Page 1 of 1

Implementation problem

Posted: Wed Aug 18, 2010 8:47 pm
by piyu
I have an implementation/optimization problem.

a. There is a set of weekending dates which comes in a file.
b. There is a set of account ids which comes from a second stream (driver)
c. There is a history table which I have to query :(over 650million records)
1. To get a subset of account ids from table which have the weekending dates given in the file mentioned above.
2. Do a self join to the extracted accounts to find accounts related by a particular field.

Till now, this was being done manually in a single query : creating a temp table of the accounts mentioned in (b) above. Joining this table to the history table(c) and the self join of the history to itself and the date range(a) being hard-coded in the query.

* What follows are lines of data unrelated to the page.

Relaxed point defects in Zn6GeLi5Ba5K6TlF36 (Cm)

Each is one defect in a periodic cell, named by the atoms that it adds and removes. Nearby atoms may have rearranged, and its site needn't be the most stable one. Unless it was free, the lattice is the bulk crystal's, which may come from another functional.

One Zn vacancy (Ba10F72Ge2K12Li10Tl2Zn11), relaxed in r2SCAN:
119
Lattice="-4.9536 8.6552 0.019 3.3627 0 -9.4732 -14.8607 -8.6552 0.0571" pbc="T T T"
Zn -11.454 -3.023 -9.361
Zn -6.575 -0.082 -9.358
Zn -11.438 2.881 -9.374
Zn -1.558 2.859 -9.421
Zn -1.635 8.604 -9.45
F -10.618 -7.326 -8.333
F -8.163 -5.848 -8.322
F -5.65 -4.342 -8.29
F -13.144 -2.936 -8.322
F -3.201 -2.827 -8.32
F -15.6 -1.463 -8.295
F -10.69 -1.546 -8.326
F -0.757 -1.454 -8.316
F -8.236 -0.025 -8.269
F 1.713 -0.037 -8.268
F -10.705 1.383 -8.343
F -3.216 2.823 -8.27
Ba -8.151 2.87 -8.277
F -5.645 4.326 -8.316
F -0.781 4.315 -8.263
Ba -3.237 5.712 -8.283
Ba -13.128 -5.828 -8.22
F -10.697 -4.471 -8.207
Ba -8.16 -2.963 -8.214
F -5.718 1.399 -8.166
F -0.729 1.445 -8.245
Ba -3.257 -0.029 -8.077
F -5.828 -1.493 -8.038
Ba -13.095 -0.057 -7.729
Li -9.821 -5.837 -7.067
Li -14.772 -2.937 -7.074
Li -4.945 -2.935 -7.061
Li 0.104 -0.041 -7.058
Li -4.916 2.863 -7.091
Li -9.751 -0.024 -7.046
F -8.923 1.553 -6.07
F -8.897 -1.595 -6.02
K -16.341 -0.065 -5.979
F -11.298 -0.063 -5.99
K -6.617 -0.014 -5.962
F -6.517 3.056 -6.016
F -4 7.113 -5.968
F -11.536 -5.943 -5.866
F -13.957 -4.425 -5.94
F -9.036 -4.398 -5.93
F -6.527 -3.12 -5.915
F -14.03 -1.655 -5.914
F -1.625 -0.026 -5.919
F 0.942 1.386 -5.939
F -14.049 1.493 -5.916
K -1.568 2.842 -5.894
F -4.009 4.265 -5.932
F -8.964 4.381 -5.923
K -6.531 5.776 -5.911
F -1.599 5.77 -5.877
K -11.436 -2.811 -5.779
F -4.083 -1.428 -5.814
F -4.088 1.408 -5.821
K -11.464 2.691 -5.788
Zn -8.185 -2.972 -4.765
Zn -8.167 2.912 -4.815
Zn -3.251 5.722 -4.783
Zn -13.176 -5.851 -4.75
Zn -3.234 -0.006 -4.671
F -7.029 1.655 -3.824
Ba -9.58 -5.846 -3.691
Ba -14.516 -2.954 -3.675
F -7.08 -1.665 -3.701
Tl -10.352 -0.064 -3.674
F -7.309 -4.387 -3.556
Ba -4.806 -3.057 -3.605
Tl -0.171 -0.034 -3.629
Ba -4.82 3.003 -3.575
F -7.299 4.374 -3.58
F -2.369 4.412 -3.551
F -14.75 -5.739 -3.521
F -12.272 -4.587 -3.54
F -9.745 -3.126 -3.516
F -2.506 -1.451 -3.497
F -2.519 1.492 -3.527
F -9.716 2.954 -3.529
F -4.8 5.72 -3.539
F -12.294 -1.755 -3.381
F -4.92 -0.011 -3.419
F -12.312 1.512 -3.368
F -12.189 -7.441 -3.335
F -17.14 -1.363 -3.34
F -14.98 -0.082 -3.275
Ge -6.714 -0.052 -2.423
Li -1.545 2.881 -2.366
Li -11.358 -2.978 -2.312
Ge -16.454 -0.081 -2.268
Li -11.431 2.798 -2.327
Li -6.555 5.772 -2.345
F -5.69 -1.457 -1.275
F -10.734 -4.514 -1.16
K -8.278 -2.998 -1.16
F -15.734 -1.377 -1.237
F -17.912 -0.093 -1.221
K -12.944 -0.08 -1.215
F -15.731 1.187 -1.212
F -5.746 4.267 -1.154
K -13.23 -5.725 -1.107
F -15.683 -4.336 -1.111
F -13.265 -3.004 -1.112
K -3.21 -0.016 -1.147
F -5.685 1.399 -1.118
F -0.771 1.431 -1.103
F -13.23 2.826 -1.119
K -8.276 2.856 -1.15
F -3.271 2.88 -1.136
F -10.695 4.336 -1.145
K -3.331 5.625 -1.12
F -8.217 5.742 -1.146
F -5.732 7.142 -1.079
F -10.65 1.463 -0.975
F -10.705 -1.641 -0.94
F -8.162 -0.277 -0.667
Zn -9.871 5.747 0.024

When I try to implement this is Datastage, the history table reads in all the records which is where the problem is. The history table has over 650 million records and it takes several hours till it can first get in all the records.

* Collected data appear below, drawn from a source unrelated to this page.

Er -8.556 2.331 0.729
I -3.712 -2.059 0.8
I -18.754 -2.012 0.817
I -11.265 -2.043 0.827
Er -16.014 2.388 0.761
Er -5.317 0.542 1.433
Er -20.35 0.633 1.48
Er -12.848 0.638 1.477
I -14.997 -4.048 1.642
I -7.484 -4.035 1.599
I -9.814 5.08 1.632
Er -16.069 -1.055 2.126
Er -8.553 -1.172 2.194
I -11.297 -5.851 2.439
I -13.72 3.316 2.447
I -17.687 1.33 3.157
I -10.144 1.285 3.163
I -13.776 -0.758 4.128
I -6.234 -0.684 4.119
I -9.919 -2.584 4.71
I -15.94 4.607 5.665
I -12.374 2.547 6.426
Er -7.585 -2.137 6.661

One interstitial Pt atom (Er18I30Pt4, charge -2), loosely relaxed in r2SCAN+rVV10:
52
Lattice="-3.9069 -5.8828 -8.8411 -8.6938 -3.265 8.8475 -9.979 9.1614 0.0108" pbc="T T T"
I -10.208 0.659 -7.857
Er -14.892 2.12 -6.653
I -10.241 -2.769 -6.221
I -6.589 -4.638 -5.671
I -12.625 2.521 -4.564
I -16.18 0.558 -4.289
I -8.807 0.729 -4.1
I -12.407 -1.278 -3.117
I -4.779 -1.228 -3.13
I -8.776 -3.128 -2.593
I -11.177 5.895 -2.317
Er -6.478 1.169 -2.172
Er -14.061 1.169 -2.144
I -8.546 -6.731 -1.649
I -12.591 -5.098 -1.601
Er -17.26 -0.617 -1.643
I -7.586 3.967 -1.593
I -14.958 4.117 -1.614
Er -9.718 -0.569 -1.469
Er -2.02 -0.564 -1.441
Er -6.503 -2.35 -0.814
I -11.332 2.025 -0.779
I -3.726 2.033 -0.813
Er -14.113 -2.384 -0.747
Er -8.802 6.862 -0.628
Pt -15.082 -0.021 -0.038
Pt -7.541 -0.001 -0.024
Pt -22.497 0.061 0.103
Pt -17.995 0.332 0.677
Er -16.281 2.364 0.693
Er -13.554 -6.748 0.823
I -11.359 -1.988 0.841
I -3.743 -2.009 0.796
Er -8.566 2.348 0.78
Er -5.376 0.579 1.441
I -7.598 -4.03 1.521
Er -13.039 0.645 1.51
I -10.023 5.067 1.602
I -15.02 -4.048 1.67
Er -20.414 0.679 1.779
Er -8.629 -1.165 2.111
Er -16.304 -1.118 2.146
I -13.879 3.328 2.436
I -11.301 -5.717 2.537
I -10.248 1.258 3.145
I -17.568 1.457 3.56
I -6.319 -0.828 3.972
I -13.844 -0.72 4.137
I -9.787 -2.511 4.798
I -16.014 4.594 5.683
I -12.43 2.484 6.373
Er -7.402 -2.066 6.859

Is there a way that I can avoid creating temp tables and avoid doing a sql join and have it implemented in Datastage?

Posted: Wed Aug 18, 2010 11:24 pm
by ray.wurlod
You can restrict the large table SELECT to those rows that fall between the largest and smallest dates in your driver data. Then you should be able to perform a range lookup.

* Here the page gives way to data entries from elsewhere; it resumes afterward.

B -9.975 4.994 16.253
B -11.915 2.558 16.358
B -14.41 2.927 16.423
B -5.939 5.028 16.43
B -9.46 2.278 16.541
B -11.559 4.328 16.507
B -14.175 4.83 16.476
B -1.006 4.925 16.517
B -7.666 7.339 16.487
B -13.012 0.248 16.562
B -4.024 2.625 16.563
B -4.057 4.601 16.577
B -2.78 7.319 16.564
Pt -2.431 3.783 17.747
Pt -9.03 0.718 17.846
Pt -4.324 6.238 17.792
Pt -14.467 6.763 17.805
Pt -6.295 1.01 17.851
Pt -13.345 1.95 17.856
Pt -8.099 3.332 17.853
Pt -5.374 3.587 17.933
Pt -7.122 5.891 17.902
Pt -1.56 6.308 17.907
Pt -3.379 1.318 18.003
Pt -0.659 1.423 17.983
Pt -15.359 4.008 17.992
Pt -11.588 7.319 18.031
Pt -10.791 2.854 18.087
Pt -12.679 4.868 18.105
Pt -9.762 5.447 18.19
Pt -3.736 2.98 20.246
Pt -7.401 0 20.267
Pt -4.663 0.374 20.268
Pt -1.897 0.733 20.312
Pt -14.748 1.162 20.263
Pt -12.014 1.676 20.344
Pt -9.233 2.174 20.297
Pt -6.482 2.574 20.251
Pt -1.013 3.33 20.291
Pt -8.263 4.753 20.335
Pt -5.545 5.155 20.254
Pt -2.824 5.544 20.273
Pt -0.066 5.916 20.262
Pt -13.874 3.779 20.351
Pt -11.094 4.33 20.398
Pt -12.954 6.432 20.361
Pt -10.143 6.957 20.387
Pt -7.705 1.53 22.549
Pt -4.968 1.946 22.544
Pt -5.876 6.711 22.541
Pt -0.38 0.178 22.55
Pt -13.249 0.656 22.581
Pt -10.458 1.119 22.59
Pt -2.234 2.359 22.554
Pt -15.101 2.774 22.561
Pt -12.319 3.26 22.584
Pt -9.533 3.705 22.577
Pt -6.776 4.113 22.56
Pt -4.043 4.542 22.551
Pt -1.301 4.95 22.56
Pt -14.175 5.395 22.583
Pt -11.393 5.88 22.602
Pt -8.605 6.295 22.583
Pt -3.14 7.13 22.566
Pt -11.69 0.044 24.797
Pt -8.934 0.477 24.797
Pt -6.177 0.911 24.797
Pt -3.421 1.344 24.797
Pt -0.664 1.777 24.797
Pt -13.528 2.21 24.797
Pt -10.771 2.643 24.797
Pt -8.015 3.076 24.797
Pt -5.258 3.509 24.797
Pt -2.502 3.942 24.797
Pt -15.366 4.376 24.797
Pt -12.609 4.809 24.797
Pt -9.853 5.242 24.797
Pt -7.096 5.675 24.797
Pt -4.34 6.108 24.797
Pt -1.583 6.541 24.797
Pt -14.447 6.975 24.797
Pt -4.658 0.329 27.034
Pt -1.901 0.762 27.034
Pt -14.765 1.195 27.034
Pt -12.008 1.628 27.034
Pt -9.252 2.061 27.034
Pt -6.495 2.494 27.034
Pt -3.739 2.927 27.034
Pt -0.982 3.361 27.034
Pt -13.846 3.794 27.034
Pt -11.09 4.227 27.034
Pt -8.333 4.66 27.034
Pt -5.576 5.093 27.034
Pt -2.82 5.526 27.034
Pt -0.063 5.959 27.034
Pt -12.927 6.393 27.034
Pt -10.171 6.826 27.034
Pt -7.414 7.259 27.034
Pt -0.38 0.183 29.309
Pt -13.244 0.616 29.309
Pt -10.487 1.049 29.309
Pt -7.731 1.482 29.309
Pt -4.974 1.915 29.309
Pt -2.217 2.348 29.309
Pt -15.081 2.781 29.309
Pt -12.325 3.215 29.309
Pt -9.568 3.648 29.309
Pt -6.812 4.081 29.309
Pt -4.055 4.514 29.309
Pt -1.299 4.947 29.309
Pt -14.162 5.38 29.309
Pt -11.406 5.814 29.309
Pt -8.649 6.247 29.309
Pt -5.893 6.68 29.309
Pt -3.136 7.113 29.309

The interface (B144Hf12Pt102), relaxed in r2SCAN+rVV10:
258
Lattice="0 7.3636 0 -15.6205 0 0 0 0 35.84" pbc="T T F"
B -13.879 3.676 6.819
B -12.137 3.676 6.819
B -8.672 3.676 6.819
B -6.93 3.676 6.819
B -3.465 3.676 6.819
B -1.723 3.676 6.819
Hf -15.611 7.362 6.851
Hf -10.405 7.362 6.851
Hf -5.198 7.362 6.851
B -14.785 2.297 7.094
B -11.239 2.289 7.091
B -9.578 2.297 7.094
B -6.032 2.289 7.091
B -4.372 2.297 7.094
B -0.825 2.289 7.091
B -14.783 5.055 7.113
B -11.24 5.064 7.106
B -9.576 5.055 7.113
B -6.033 5.064 7.106
B -4.369 5.055 7.113
B -0.826 5.064 7.106
B -13.024 0.001 7.199
B -7.818 0.001 7.199
B -2.611 0.001 7.199
B -10.421 3.675 7.967
B -5.214 3.675 7.967
B -0.007 3.675 7.967
B -13.902 1.183 8.061
B -12.122 1.168 8.055
B -8.696 1.183 8.061
B -6.915 1.168 8.055
B -3.489 1.183 8.061
B -1.708 1.168 8.055
B -13.902 6.181 8.065
B -12.12 6.196 8.058
B -8.696 6.181 8.065
B -6.914 6.196 8.058
B -3.489 6.181 8.065
B -1.707 6.196 8.058
B -14.776 0.002 9.091
B -11.251 0.002 9.092
B -9.569 0.002 9.091
B -6.044 0.002 9.092
B -4.362 0.002 9.091
B -0.837 0.002 9.092
Hf -13.015 3.687 9.213
Hf -7.808 3.687 9.213
Hf -2.601 3.687 9.213
B -10.414 3.682 9.716
B -5.207 3.682 9.716
B 0 3.682 9.716
B -12.145 1.29 9.847
B -6.938 1.29 9.847
B -1.732 1.29 9.847
B -12.145 6.078 9.849
B -6.938 6.078 9.849
B -1.732 6.078 9.849
B -13.886 1.29 9.851
B -8.68 1.29 9.851
B -3.473 1.29 9.851
B -13.885 6.077 9.852
B -8.678 6.077 9.852
B -3.471 6.077 9.852
B -13.015 0.002 10.725
B -7.808 0.002 10.725
B -2.601 0.002 10.725
B -14.738 2.461 10.671
B -11.294 2.459 10.672
B -9.531 2.461 10.671
B -6.087 2.459 10.672
B -4.325 2.461 10.671
B -0.88 2.459 10.672
B -14.738 4.905 10.671
B -11.295 4.905 10.671
B -9.532 4.905 10.671
B -6.088 4.905 10.671
B -4.325 4.905 10.671
B -0.881 4.905 10.671
Hf -0.045 -0.001 11.39
Hf -10.375 7.358 11.367
Hf -5.285 7.36 11.398
B -13.891 3.681 11.63
B -12.205 3.681 11.579
B -8.634 3.677 11.581
B -6.93 3.681 11.605
B -3.4 3.686 11.579
B -1.734 3.684 11.611
B -7.967 0.018 12.396
B -14.769 2.329 12.393
B -0.887 2.347 12.412
B -5.998 2.395 12.441
B -14.769 5.036 12.392
B -5.997 4.975 12.434
B -0.887 5.025 12.416
B -2.778 0.01 12.46
B -11.346 2.496 12.544
B -9.544 4.875 12.503
B -12.793 7.362 12.46
B -9.531 2.493 12.551
B -4.229 2.5 12.557
B -11.36 4.859 12.556
B -4.231 4.881 12.552
B -6.88 6.214 13.14
B -14.024 1.018 13.196
B -6.878 1.156 13.157
B -15.613 3.683 13.205
B -14.02 6.341 13.196
B -1.644 1.065 13.251
B -8.61 6.03 13.325
B -1.652 6.315 13.257
B -8.586 1.36 13.445
B -5.195 3.693 13.438
B -12.312 1.369 13.475
B -10.432 3.686 13.497
B -12.315 5.992 13.486
B -3.369 1.343 13.55
B -3.381 6.043 13.553
B -11.312 0.008 13.906
Hf -13.197 3.66 13.938
Hf -7.654 3.697 13.908
Hf -2.419 3.695 13.903
B -9.604 7.358 13.91
B -4.446 0.024 14.23
B -6.142 0.002 14.284
B -14.766 7.356 14.517
B -0.887 0.018 14.56
B -7.15 1.368 14.826
B -7.141 5.956 14.812
B -13.749 1.399 14.881
B -1.914 1.451 14.94
B -15.605 3.679 14.856
B -13.708 5.942 14.878
B -1.928 5.95 14.938
B -8.837 6.352 15.075
B -12.032 0.949 15.242
B -8.856 0.883 15.237
B -10.585 3.708 15.193
B -5.208 3.687 15.172
B -12.01 6.437 15.231
B -3.608 1.013 15.368
B -3.626 6.424 15.387
B -14.653 4.734 15.73
B -14.617 2.638 15.832
B -6.447 2.606 15.838
B -1.026 2.714 15.832
B -6.506 4.675 15.822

Posted: Thu Aug 19, 2010 2:39 am
by Sainath.Srinivasan
When you say 'accounts', does it imply 'customer accounts created' or 'account transactions' ?

Assuming you have partitioned the data by the date, it will be easy to access by the date value. Also assuming that accountId is indexed, joining by this column will be faster. So 650m rows must not be a big problem.

You can try populating a temporary table (as you already had), using the join in db level than in DataStage. This table can be the source for your downstream process.

Posted: Fri Aug 20, 2010 3:11 am
by piyu
Its an account profile weekly history. The incoming count is barely 6000 and the weekly history has got 750 million records falling in that window (thats assuming i am hardcoding the dates).

I think a sparse lookup for every account will be better or an in-sql join having the accounts in a temp table. :?

Posted: Fri Aug 20, 2010 3:21 am
by Sainath.Srinivasan
For such small incoming volume of data, sparse lookup is the best.

But why don't you do the join in the db itself rather than doing in DataStage ?

Posted: Fri Aug 20, 2010 3:40 am
by piyu
I will need to get the incoming account data into a load/replace table (getting a table created is very difficult in this establisment! :cry: ) to be able to do the selfjoin+incoming account data join. Anyways, this was a migration project... Will probably go with the sparse lookup or SQL join now :) Thanks.